I'm interested in understanding how others use Anki for conceptual subjects like pure math or physics. I believe many fundamental rules in Spaced Repetition (e.g. like keeping cards concise) are thrown out the window for conceptual subjects.
It is a bit more challenging, but it is workable.
Same caveat as in the article: Spaced repetition is just one (minor) part of learning math/physics. It alone won't get you anywhere.
For math - particularly higher level math, the most obvious use case is definitions. There are so many!
You can put theorems in there, but it is a bit challenging on how to phrase it.
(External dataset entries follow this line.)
Values estimated by a neural network for real and hypothetical materials (not calculations)

Calculations on monoclinic SbAsOSeS (space group P21/c, #14) with ML-r2SCAN yield a hole mass of 1.28 m_e.
Calculations on Zr3Ni5 (space group Cmmm) with an ML model of the bands' velocities (r²SCAN, with PBEsol's spin-orbit correction) yield a plasma energy in r2SCAN of 3.19 eV.
With ML-r2SCAN, we obtain for paired Cu-on-Hg and Hg-on-Cu antisites in tetragonal CuHg2AlP4 (space group I-4, #82) (charge: 0) an energy to exchange two nearby atoms of 0.24 eV.
Calculations on Te on Sb's site in InGa2Sb3 (space group Cc) with ML-HSE06 (remark: further charges may be stable) yield a transition level above valence band (0/-1) of 0.89 eV.
With ML-r2SCAN, we obtain for tetragonal MoLa9Rh2 (space group P4/mmm, #123) a bulk modulus of 34.9 GPa.
With ML-HSE06 with spin–orbit coupling, we obtain for HgCdTe (43.75% Hg)/CdTe, coherently strained to (001)-oriented MgTe (remark: this method failed a lab check) an electron barrier from the first layer into the second of 0.55 eV.
Calculations on the (110) surface of MgVFe4 (space group F-43m) with ML-r2SCAN yield a surface energy of 2.20 J/m².
With ML-r2SCAN, we obtain for orthorhombic K3CeCr2O6 (space group Fdd2, #43) a predicted band gap of 0.60 eV.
orthorhombic CdMnO$_{3}$ (Pnma, orthorhombic), (0 1 0) surface, from the bulk band edges
functional: ML-HSE06
ionization potential: 6.83 eV

cubic WN$_{2}$ (Fd$\bar{3}$m, cubic), O$_{i}$ center, in the growth environment that most promotes this defect
functional: ML-r²SCAN with HSE06 band edges
remark: further charges may be stable
formation energy with Fermi level in mid gap: 2.04 eV

Hg7ZnS8 (F-43m), S on Zn's site
functional: ML-r²SCAN+rVV10 with HSE06 band edges
remark: further charges may be stable
transition level above valence band (0/-1): 0.90 eV

orthorhombic La$_{2}$Ni$_{2}$Au (Immm, orthorhombic), (1 0 1) surface
functional: ML-r2SCAN
work function: 2.66 eV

{"compound": "La16GeSi23O72", "space_group": "Cm", "method": "ML-r²SCAN", "bulk modulus B [GPa]": 112}
{"compound": "monoclinic Cs1 In1 P2 S7", "space_group": "No. 5", "method": "ML-r²SCAN+rVV10", "hole effective mass m_h* [m_0]": 2.27}
{"compound": "ZnSiP2", "space_group": "Imm2", "method": "ML-r²SCAN+rVV10", "predicted VBM–CBM gap [eV]": 0.94}
{"compound": "ZrAl3(001) contact to BaWO4(001)", "method": "ML-r²SCAN+rVV10 with HSE06 band edges", "remark": "this method failed a lab check", "φ_Bn [eV]": 1.14}
{"compound": "1L-ZrS3 in contact with Tl(0001)", "method": "ML-r²SCAN+rVV10", "unrelaxed work of adhesion [J/m²]": 0.48}
{"compound": "Zr3Mn4Nb3Cd2Bi4", "space_group": "Im-3m", "method": "ML-r²SCAN", "ΔE_f [eV atom⁻¹]": -0.06}
{"compound": "triclinic La4 S22 Si4 V5", "space_group": "No. 2", "method": "ML-r²SCAN+U", "m_e* [m_0]": 8.2}
{"compound": "orthorhombic Pd5 Ti1", "space_group": "No. 65", "method": "ML-r²SCAN", "bulk modulus B [GPa]": 190}
{"compound": "NbTe4(100) contact to ZnSe(110)", "method": "ML-r²SCAN+rVV10 with HSE06 band edges", "remark": "this method failed a lab check", "φ_Bn [eV]": 1.29}
{"compound": "CaNdBO4", "space_group": "Cmmm", "system": "(010) surface", "method": "an ML model of the study of adsorption in HSE06+D4 (starting from r²SCAN's structures)", "ΔE_ads(OH) at the HSE06-D4 level [eV]": 1.63}
{"compound": "1L-BiOBr in contact with Fe(110)", "method": "ML-r²SCAN+rVV10 with HSE06 band edges", "remark": "this method failed a lab check", "φ_Bn [eV]": -0.56}
{"compound": "TiTaN2", "space_group": "P63/mmc", "system": "neutral N vacancy, N-rich", "method": "ML-r²SCAN", "defect formation energy [eV]": 2.41}
{"compound": "WO3(001) (monoclinic tungsten trioxide structure)–Pd(111) interface", "method": "ML-r²SCAN+rVV10 with HSE06 band edges", "φ_Bn [eV]": 0.35}
{"compound": "Sn4As3/β-Ga2O3(001)", "method": "ML-r²SCAN with HSE06 band edges", "remark": "this method failed a lab check", "φ_Bn [eV]": 0.76}
{"compound": "amorphous Pb0.55Hf0.45O0.71N0.49", "method": "ML-r²SCAN+rVV10", "remark": "a learned potential made the glass", "tensile modulus [GPa]": 72}
{"compound": "CaCO3(10−14) (calcite structure)–Zn(0001) interface", "method": "ML-r²SCAN+rVV10", "remark": "this method failed a lab check", "work of separation (WoS) [J/m²]": 0.44}
{"compound": "1L-BiOI in contact with CoSi2(110)", "method": "ML-r²SCAN+rVV10", "unrelaxed work of adhesion [J/m²]": 0.32}
{"compound": "tetragonal As1 Cs1 Li2 Se4(101)", "space_group": "No. 82", "method": "ML-r²SCAN+rVV10", "surface energy [J/m²]": 0.32}
{"compound": "amorphous Te72Si20Se8", "method": "ML-r²SCAN+rVV10", "remark": "a learned potential made the glass", "mass density [g/cm3]": 4.81}
{"compound": "cubic Al1 In7 P8", "space_group": "No. 216", "system": "phosphorus-on-aluminum antisite", "method": "ML-HSE06", "remark": "further charges may be stable", "charge-state transition level (+1/0) referenced to the VBM [eV]": 1.00}
{"compound": "amorphous SnO2-La2O3-Al2O3 (13.9 mol% La2O3 and 12.7 mol% Al2O3, balance SnO2)", "method": "ML-r²SCAN", "remark": "a learned potential made the glass", "predicted bandgap energy with band tails included [eV]": 3.05}
{"compound": "monoclinic Ge4 Pd3", "space_group": "No. 12", "method": "ML-r²SCAN", "shear modulus μ [GPa]": 35.2}
{"compound": "RuP2(101) on a BaPdS2(110) substrate", "method": "ML-r²SCAN+rVV10", "remark": "this method failed a lab check", "work of interfacial separation [J/m²]": 0.94}
{"compound": "Ni2Sn3Ge2P4O20", "space_group": "C2/c", "method": "ML-r²SCAN", "high-frequency dielectric constant": 3.41}
{"compound": "YN(100)/cubic PbTiO3(110) stack, coincidence cell 2", "method": "ML-r²SCAN+rVV10 with HSE06 band edges", "E_v(YN) - E_v(PbTiO3) [eV]": 1.72}
{"compound": "HfSr3O10", "space_group": "C2/c", "method": "ML-r²SCAN", "ΔE_f [eV atom⁻¹]": -2.09}
{"compound": "Cd2GeAs4(100)/TiO2(112) [I4_1/amd] stack", "method": "ML-r²SCAN+rVV10 with HSE06 band edges", "E_v(Cd2GeAs4) - E_v(TiO2) [eV]": 3.07}
{"compound": "orthorhombic Br1 O4 Tm1 W1", "space_group": "No. 21", "method": "ML-r²SCAN", "high-frequency dielectric constant": 3.52}
{"compound": "Be3LaMnVO8", "space_group": "P21/m", "method": "ML-r²SCAN+U", "ΔE_f [eV atom⁻¹]": -2.92}
{"compound": "tetragonal Ca1 Mg4 Zn2", "space_group": "No. 139", "system": "neutral zinc-site vacancy, μ_Zn at the Zn-rich limit", "method": "ML-r²SCAN", "defect formation energy [eV]": 0.91}
{"compound": "monoclinic C6H20N2O8P2", "space_group": "No. 14", "method": "ML-r²SCAN+rVV10", "m_e* [m_0]": 1.57}
{"compound": "tetragonal Cu4 Ga1 Pt5", "space_group": "No. 123", "method": "ML-r²SCAN", "predicted VBM–CBM gap [eV]": 0.00}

Output of a DFT surrogate for possibly hypothetical materials (not first-principles results).

PtS (space group P4<sub>2</sub>/mmc, tetragonal), vanadium atom occupying a Pt lattice site / ML-HSE (remark: further charges may be stable) / donor level (1+/0) above E<sub>v</sub>: 0.6 eV
interface between Au(001) and AlF<sub>3</sub>(11−20) / ML-r2SCAN+rVV10 with HSE06 band edges / E<sub>c</sub> − E<sub>F</sub> at the interface: 2.0 eV
MgTe (space group P6<sub>3</sub>/mmc, hexagonal), Mg vacancy migration, path: the easiest / ML-r2SCAN on a learned potential's paths / activation energy for migration: 0.8 eV
WSe<sub>2</sub>(0001)/ZnGa<sub>2</sub>O<sub>4</sub>(110) / ML-r2SCAN+rVV10 with HSE06 band edges / valence band offset E<sub>v</sub>(WSe<sub>2</sub>) − E<sub>v</sub>(ZnGa<sub>2</sub>O<sub>4</sub>): 3.1 eV
tetragonal SrY6ThON7 (space group P4/mmm) / ML-r2SCAN+rVV10 / estimated energy gap: 0.0 eV
amorphous Si13Sb17Ge11Se39S20 / ML-r2SCAN+D3 (remark: a learned potential made the glass) / energy of formation (E<sub>form</sub>): -0.3 eV atom⁻¹
glassy Co<sub>68</sub>Hf<sub>21</sub>Fe<sub>11</sub> / ML-r²SCAN (remark: a learned potential made the glass) / formation energy relative to the pure elements: -0.1 eV atom⁻¹
Ba<sub>4</sub>MnW<sub>2</sub>O<sub>12</sub> (space group R-3m, rhombohedral) / ML-r²SCAN / modulus of rigidity: 60 GPa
Predictions of a model fitted to DFT for materials that may not exist:

[ML-r²SCAN] HfSiO4–crystalline Zr3HfN4 interface (remark: a learned potential made the glass; this method failed a lab check): effective work function = 3.90 eV
[ML-r²SCAN] (01-18) rhombohedral Co2Ge3 surface (space group R-3m): work function = 4.62 eV
[ML-HSE] cubic Ba3PtO4 (space group I-43m): estimated band gap = 2.97 eV
[ML-RPBE] Cr4N (space group Cmce), (010) surface: adsorption energy of H by RPBE = -0.58 eV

Estimates, from a fitted model

Columns: ML-estimated hardness [GPa]; ML-estimated Debye θ [K]; ML-estimated bulk modulus [GPa]
Ti0.6Al0.4N 23.1 900 260
Mn6Hf7 6.4 300 130
Nb2.1Mn0.9 7.3 360 200
Cs2Mg2InP3 2.95 240 28
Tl3AsTe3 0.58 98 18
AgEuSmS3 1.88 240 57
Zr0.8Hf0.2N0.56 10.7 400 170
BaO66 1.00 200 6.5
MoHfZrC3 21.1 620 260
Pt2Ti 4.21 310 220
ZrY2 0.88 250 52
Output of a DFT surrogate (not calculations).

## Ba2LiCaMn2Bi2 (P63/mmc), Ca vacancy, in the growth that favours it most
ML-r²SCAN with HSE06 band edges results
remark: further charges may be stable
formation energy E_f of the defect with charge -1 for a Fermi level at the top of the valence band: 1.59 eV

V4CAs2N (P-3m1) by ML-r2SCAN, quasi-harmonic to first order => average linear CTE at room temperature (r2SCAN) 8 ppm/°C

formula & symmetry & system & theory & work function [eV] \\
\hline
intermetallic Nb₆MoIn & Pm3̄ & (321) slab & ML-r2SCAN & 3.85 \\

A single theorem could result in several smaller flash cards.
I think what works better is taking a theorem, finding a representative problem that is solved via that theorem, and make the problem statement the question. The downside of this approach is each card takes longer to process as this is not just plain recall, but actively solving a problem. For this reason, I keep such cards in a separate deck and review them only when I have time I can dedicate (e.g. spending well over a minute per card).
Depends on how you use the flashcards. You can use them to memorize definitions and equalities, and you can also use them as quiz questions which excercise your reason and not simply your memory. For example, you make a flashcard for each excercise question in your textbook. Once you identify what you're struggling with, make more flashcards of that same problem type to avoid remembering the solutions. This will take you from a shaky understanding to much firmer ground pretty quickly.
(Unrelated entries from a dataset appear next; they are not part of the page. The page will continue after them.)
Task: estimate the ML-r2SCAN result for trigonal Hg3SiS2F6 (space group P-3m1).
Answer: r²SCAN bandgap excluding SOC 3.69 eV

Q: What does ML-r2SCAN give for Ba3Cu2O6 (space group C2/c)?
A: The r²SCAN bandgap excluding SOC is 1.02 eV.

Q: What does ML-r2SCAN give for orthorhombic Si2Ni3Sn3Ge4O18 (space group P2_12_12_1)?
A: The r²SCAN bandgap excluding SOC is 2.38 eV.

Task: estimate the ML-r2SCAN result for monoclinic SrSnZrO5 (space group C2/c).
Answer: r²SCAN bandgap excluding SOC 3.82 eV

Task: estimate the ML-r2SCAN result for rhombohedral platinum trifluoride (space group R-3).
Answer: r²SCAN bandgap excluding SOC 1.22 eV

Task: estimate the ML-r2SCAN result for Ca2Zn2GeP4 (space group C2/c).
Answer: r²SCAN bandgap excluding SOC 0.38 eV

Q: What does ML-r2SCAN give for monoclinic Li2GeI2H4 (space group P2_1/c)?
A: The r²SCAN bandgap excluding SOC is 3.98 eV.

Q: What does ML-r2SCAN give for Cs3NaCr4Br4O12 (space group P2/c)?
A: The r²SCAN bandgap excluding SOC is 1.96 eV.

Task: estimate the ML-r2SCAN result for orthorhombic BaAl2Sb2 (space group Pnma).
Answer: r²SCAN bandgap excluding SOC 0.49 eV

Task: estimate the ML-r2SCAN result for Ta2Mn2SnSi (space group Pm).
Answer: r²SCAN bandgap excluding SOC 0.29 eV

Q: What does ML-r2SCAN give for KCdInBr6 (space group P312)?
A: The r²SCAN bandgap excluding SOC is 3.26 eV.

Task: estimate the ML-r2SCAN result for monoclinic Rb3I2Br (space group P2_1).
Answer: r²SCAN bandgap excluding SOC 4.49 eV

Estimates, from a fitted model

compound | ML-estimated melting temperature T_m [K]
CeGa = 1457
Cd5Rh = 869
Cl6Rb3Tb = 1073
Cs4HgBr6 [R-3c] = 757
Ga7Zn6Tl3Te12Se6 = 1082
EuSn [Pm-3m] = 1443
F4Se = 250
Mg2Na3 = 497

## RaZrF6 (Cmme), interstitial F, in the growth that favours it most
ML-r²SCAN with HSE06 band edges results
remark: further charges may be stable
E_form at the VBM (q = -1): 4.08 eV

## In₈Ba₈O₁₉ (#8), N on the O site (NO), in the growth that favours it most
ML-r²SCAN with HSE06 band edges results
remark: further charges may be stable
E_form at the VBM (q = -1): 4.06 eV

## Ga₂SiSe (#122), interstitial H atom (Hᵢ), in the growth that favours it most
ML-r²SCAN with HSE06 band edges results
remark: further charges may be stable
E_form at the VBM (q = -1): 2.78 eV

## monocalcium dialuminate (CaAl₄O₇) (#15), interstitial H atom (Hᵢ), in the growth that favours it most
ML-r²SCAN with HSE06 band edges results
remark: further charges may be stable
E_form at the VBM (q = -1): 6.42 eV

## BeErCsTe₃ (#63), Cs vacancy (VCs), in the growth that favours it most
ML-r²SCAN+rVV10 with HSE06 band edges results
remark: further charges may be stable
E_form at the VBM (q = -1): 1.13 eV

## molybdenum(IV) telluride (MoTe₂) (#160), Ta on the Mo site (TaMo), in the growth that favours it most
ML-r²SCAN+rVV10 with HSE06 band edges results
remark: further charges may be stable
E_form at the VBM (q = -1): 0.42 eV

## Ir₂GaBiS₆ (#11), Mg on the Ga site (MgGa), in the growth that favours it most
ML-r²SCAN with HSE06 band edges results
remark: further charges may be stable
E_form at the VBM (q = -1): 1.44 eV

## Al₂Cu₂OS₃ (#5), Cu vacancy (VCu), in the growth that favours it most
ML-r²SCAN with HSE06 band edges results
remark: further charges may be stable
E_form at the VBM (q = -1): 1.14 eV

## Mg2P2O7 (P21/c), interstitial O, in the growth that favours it most
ML-r²SCAN with HSE06 band edges results
remark: further charges may be stable
E_form at the VBM (q = -1): 6.33 eV

## SbAl₃O₆ (#14), C on the O site (CO), in the growth that favours it most
ML-r²SCAN with HSE06 band edges results
remark: further charges may be stable
E_form at the VBM (q = -1): 8.04 eV

## aluminium nitride (AlN) (#225), Si on the Al site (SiAl), in the growth that favours it most
ML-r²SCAN with HSE06 band edges results
remark: further charges may be stable
E_form at the VBM (q = -1): 9.68 eV

## Sn₂BeMgP₄ (#82), O on the P site (OP), in the growth that favours it most
ML-r²SCAN with HSE06 band edges results
remark: further charges may be stable
E_form at the VBM (q = -1): 3.89 eV

## Al₂Ca₃Si₃O₁₂ (#230), Mg on the O site (MgO), in the growth that favours it most
ML-r²SCAN with HSE06 band edges results
remark: further charges may be stable
E_form at the VBM (q = -1): 11.47 eV

## MgTiN2 (P4/nmm), C on N's site, in the growth that favours it most
ML-r²SCAN with HSE06 band edges results
remark: further charges may be stable
E_form at the VBM (q = -1): 2.40 eV

## FeAs₄ (#20), Ge on the As site (GeAs), in the growth that favours it most
ML-r²SCAN with HSE06 band edges results
remark: further charges may be stable
E_form at the VBM (q = -1): 1.14 eV

## calcium ethanedioate (CaC₂O₄) (#53), interstitial H atom (Hᵢ), in the growth that favours it most
ML-r²SCAN with HSE06 band edges results
remark: further charges may be stable
E_form at the VBM (q = -1): 5.77 eV

## Cd₄MgS₅ (#160), Li on the Mg site (LiMg), in the growth that favours it most
ML-r²SCAN+rVV10 with HSE06 band edges results
remark: further charges may be stable
E_form at the VBM (q = -1): 1.48 eV

## Zn₂TeSe (#156), W on the Zn site (WZn), in the growth that favours it most
ML-r²SCAN+rVV10 with HSE06 band edges results
remark: further charges may be stable
E_form at the VBM (q = -1): 4.74 eV

## LaScS₃ (#36), Zr on the La site (ZrLa), in the growth that favours it most
ML-r²SCAN+rVV10 with HSE06 band edges results
remark: further charges may be stable
E_form at the VBM (q = -1): 3.40 eV

## TiHf₂Te₆ (#12), vanadium on the Hf site, in the growth that favours it most
ML-r²SCAN+rVV10 with HSE06 band edges results
remark: further charges may be stable
E_form at the VBM (q = -1): 0.78 eV

## Ag2GaInSe4 (I-42m), N on Se's site, in the growth that favours it most
ML-r²SCAN with HSE06 band edges results
remark: further charges may be stable
E_form at the VBM (q = -1): 3.50 eV

## AlZnLa₃S₇ (#173), F on the S site (FS), in the growth that favours it most
ML-r²SCAN with HSE06 band edges results
remark: further charges may be stable
E_form at the VBM (q = -1): 4.45 eV

## NbCuS₃ (#62), W on the Nb site (WNb), in the growth that favours it most
ML-r²SCAN with HSE06 band edges results
remark: further charges may be stable
E_form at the VBM (q = -1): 1.99 eV

## MgCu₂SiTe₃S (#8), interstitial H atom (Hᵢ), in the growth that favours it most
ML-r²SCAN+rVV10 with HSE06 band edges results
remark: further charges may be stable
E_form at the VBM (q = -1): 2.27 eV

## GeZn₂S₃ (#36), S vacancy (VS), in the growth that favours it most
ML-r²SCAN+rVV10 with HSE06 band edges results
remark: further charges may be stable
E_form at the VBM (q = -1): 3.70 eV

## Y2Ge2O7 (Fd-3m), Cl on O's site, in the growth that favours it most
ML-r²SCAN with HSE06 band edges results
remark: further charges may be stable
E_form at the VBM (q = -1): 9.66 eV

## Hf₂Al₂Ca₂O₉ (#60), Er on the Hf site (ErHf), in the growth that favours it most
ML-r²SCAN with HSE06 band edges results
remark: further charges may be stable
E_form at the VBM (q = -1): 3.28 eV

Honestly just making the flashcards and elaborating on/modifying problems you're struggling with will take you a very long way.
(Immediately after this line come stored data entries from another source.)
Ba9Ca3As2P4O27 (P-3m1) was studied in ML-DFT-r2SCAN, where its hole mass equals 5.1 m_e.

SnMg6Ca2P6 (R-3, #148)
functional: ML-r2SCAN meta-GGA
r²SCAN bandgap excluding SOC: 1.42 eV

AgIrI4O12 (P-1, #2)
functional: ML-r2SCAN meta-GGA
r²SCAN bandgap excluding SOC: 1.05 eV

CeLi2Cs2S4 (P1, #1)
functional: ML-r2SCAN meta-GGA
r²SCAN bandgap excluding SOC: 1.26 eV

LaY3O4Br4 (Amm2)
functional: ML-r2SCAN meta-GGA
r²SCAN bandgap excluding SOC: 4.66 eV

Task: estimate the ML-r2SCAN+U and HSE06 result for ScCrFe3Bi2Au3O12 (space group P-1).
Answer: optical permittivity ε_opt 6.48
# Estimates from a network trained on simulations for real and hypothetical materials (not simulated directly)

Calculations on Pd₂B(101) (Pnnm) on top of Ir₄Si₅(001) (P2₁/m), coincidence cell 4 with ML-r2SCAN+rVV10 (remark: this method failed a lab check) yield a work per unit area to separate the interface into two free surfaces of 3.08 J/m².
With ML-r2SCAN+rVV10, we obtain for Cs₂P₃(111) (Fmmm) on top of WSe₂(0001) (P6₃/mmc) (remark: this method failed a lab check) a work per unit area to separate the interface into two free surfaces of 0.24 J/m².
Calculations on NaScO₂(10-14) (R-3m) on top of SnO₂(110) (P4₂/mnm) with ML-r2SCAN+rVV10 (remark: this method failed a lab check) yield a work per unit area to separate the interface into two free surfaces of 1.12 J/m².
With ML-r2SCAN+rVV10, we obtain for BiOBr(001) (P4/nmm) on top of Ca₃BiN(100) (Pm-3m), coincidence cell 2 (remark: this method failed a lab check) a work per unit area to separate the interface into two free surfaces of 0.52 J/m².
With ML-r2SCAN+rVV10, we obtain for MnAs(10-10) (P6₃/mmc) on top of Bi₄Te₃(01-15) (R-3m) (remark: this method failed a lab check) a work per unit area to separate the interface into two free surfaces of 0.78 J/m².
With ML-r2SCAN+rVV10, we obtain for TiC(100) (Fm-3m) on top of SnSe(100) (Pnma) (remark: this method failed a lab check) a work per unit area to separate the interface into two free surfaces of 0.66 J/m².
With ML-r2SCAN+rVV10, we obtain for P-3m1 Sm2O2S(01-11) on I4/mmm K2HgO2(001) (remark: this method failed a lab check) a work per unit area to separate the interface into two free surfaces of 0.41 J/m².
Calculations on NbB₂(10-11) (P6/mmm) on top of RbAlF₄(001) (P4/mbm) with ML-r2SCAN+rVV10 (remark: this method failed a lab check) yield a work per unit area to separate the interface into two free surfaces of 0.22 J/m².
Calculations on I4mm Pb2ZrTiO6(110) [perovskite (100)] on Fd-3m Ge(110) with ML-r2SCAN+rVV10 (remark: this method failed a lab check) yield a work per unit area to separate the interface into two free surfaces of 0.88 J/m².
With ML-r2SCAN+rVV10, we obtain for Fm-3m Al(111) on Imm2 Cu2SnTe3(010) (remark: this method failed a lab check) a work per unit area to separate the interface into two free surfaces of 0.79 J/m².
With ML-r2SCAN+rVV10, we obtain for TaAs(001) (I4₁md) on top of Ca₃WO₆(001) (P2₁/c) (remark: this method failed a lab check) a work per unit area to separate the interface into two free surfaces of 2.47 J/m².
Calculations on Zr(10-10) (P6₃/mmc) on top of ZrS₂(0001) (P-3m1) with ML-r2SCAN+rVV10 (remark: this method failed a lab check) yield a work per unit area to separate the interface into two free surfaces of 2.48 J/m².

Yeah most of the advance assumes you have the data ready at hand and just need to phrase the cards right, get the number of words right. Whereas for conceptual domains the biggest problem is: how do I encode this as question-answer pairs at all? What I want to read more of is people sitting down and writing in the first-person perspective how they go about it, like Michael Nielsen does here: https://cognitivemedium.com/srs-mathematics
I wrote a bit more about this problem here: https://borretti.me/article/the-applicability-of-spaced-repe...
Perhaps "Using spaced repetition systems to see through a piece of mathematics " [1] might be of interest for you. I have read author's "Augmenting Long-term Memory" [2] and have incorporated a lot of his advice into my Anki practice.
For me, it's quick access recipes (breakfast pancakes for kids), what was the name of the glacier that we hiked to last year, behavioral prompts etc.
Just put every definition, theorem, and exercise in a textbook into a card in an anki deck.
There are no "rules" for how flashcards should work.
I actually tend to keep my cards super concise. I treat Anki as a way to practice fundamentals, like memorizing certain formulas. Anytime I try to add conceptual stuff to cards I feel like I'm only memorizing one specialized version of the thing and it doesn't feel super useful.
I kinda feel like using memorization techniques for things that require deeper understanding probably isn't the most efficient way to learn.
IMO you want to be actively trying to map the new concepts to things you already understand, and constantly working to update your mental model.
I took my first real analysis course last semester, and I made flashcards with pen and paper for every single non trivial definition, theorem, lemma, and corollary that we covered in lecture.
Analysis definitions and theorems get really complicated with intricate and difficult to follow logical chains, and there are a lot to remember.
These definitions and results don’t mean much on their own without exploring their neighbourhoods by proving relevant things, and I could have learned these definitions and results by just doing proofs. But being absolutely sure I could recite every theorem and definition definitely helped me on the final exam.
I think if you’re learning algorithms (like find the area under a curve) in a calculus course for example, flashcards might have more limited value, as in that case problems are relatively short and you’re better off just running through your set of algorithms a ton of times by doing problems.
I also took a group theory course last semester and I memorized every definition and result from lecture via flashcard, but didn’t practice using them enough by writing proofs. I ended up with like 2 or 3 out of 10 complete proofs and the rest half finished on the final exam because I had the right starting points, but not enough practice using what I knew in unexpected ways. Still passed somehow.